Say you’re feeling a bit blue and the feeling won’t go away. Would you accept advice to take the drug GLeeMONEX without a second opinion if the suggestion came
came from a sales rep from Roritor Pharmeceuticals … which happens to make GLeeMONEX?
Wouldn’t seem very wise, would it? Yet we often accept similar “wisdom” in the form of studies on important issues like energy and transport without asking who or what was actually behind the study.
Take, for example, the US National Research Council’s (NRC) recent report on “Transitions to Alternative Transportation Technologies — Plug-In Hybrid Electric Vehicles,” which concluded that hydrogen fuel-cell vehicles could reduce oil consumption better than plug-in hybrid electric vehicles. Interesting and perhaps consequential for our future transport decisions, no?
Yes, except for the fact that, as several astute observers quickly pointed out, the study’s authoring group — the Committee on Assessment of Resource Needs for Fuel Cell and Hydrogen Technologies — included, in the words of climate blogger Joe Romm, “at least three retired oil and auto company people, academics who do hydrogen research, consultants with oil company ties and one who has served on the National Hydrogen Foundation board and another the retired Vice President Hydrogen Systems for Chevron Technology Ventures, and a venture capitalist immersed in hydrogen.”

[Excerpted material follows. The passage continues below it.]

BaPt₂SnAs (space group P2₁/m) by DFT-r2SCAN → field gradient Vzz (As) -9.98 ×10²¹ V/m², field gradient's asymmetry (As) 0.33, quadrupole coupling size (As) 75.0 MHz, highest NQR line (As) 38.2 MHz
CaAg₃Zn₈ (space group P3m1) by DFT-r2SCAN → nearest neighbours (Zn–Zn) 2.50 Å, nearest neighbours (Ag–Zn) 2.92 Å, nearest neighbours (Ca–Zn) 2.99 Å
Ca₃Rh₄Ge₁₃ (space group Pm-3n) by DFT-r2SCAN → formation energy -0.43 eV per atom
Ni4CuZn (space group Cmmm) by DFT-r2SCAN → mean Bader charge (Ni) -0.06 e, mean Bader charge (Cu) -0.05 e, mean Bader charge (Zn) 0.28 e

These kinds of oddly skewed studies come out more often than you might expect, and have been especially pernicious in the fields of tobacco and climate research, as James Hoggan and Richard Littlemore point out in their 2009 book, Climate Cover-Up: The Crusade to Deny Global Warming. They trace many of the papers that took a contrary view of tobacco’s health effects and the risks of climate change to authors backed by groups or institutions funded by — surprise — tobacco or oil companies.
The bottom line: while it’s very easy to identify and dismiss the obvious slanted studies (you know, the petroleum-sponsored research that predicts bottomless oil wells for decades to come, or the cereal company studies that “prove” a bowlful of bran makes your kids smarter, etc.), some of the more “objective” appearing research that generates headlines every day might also bear a bit of scepticism and scrutiny.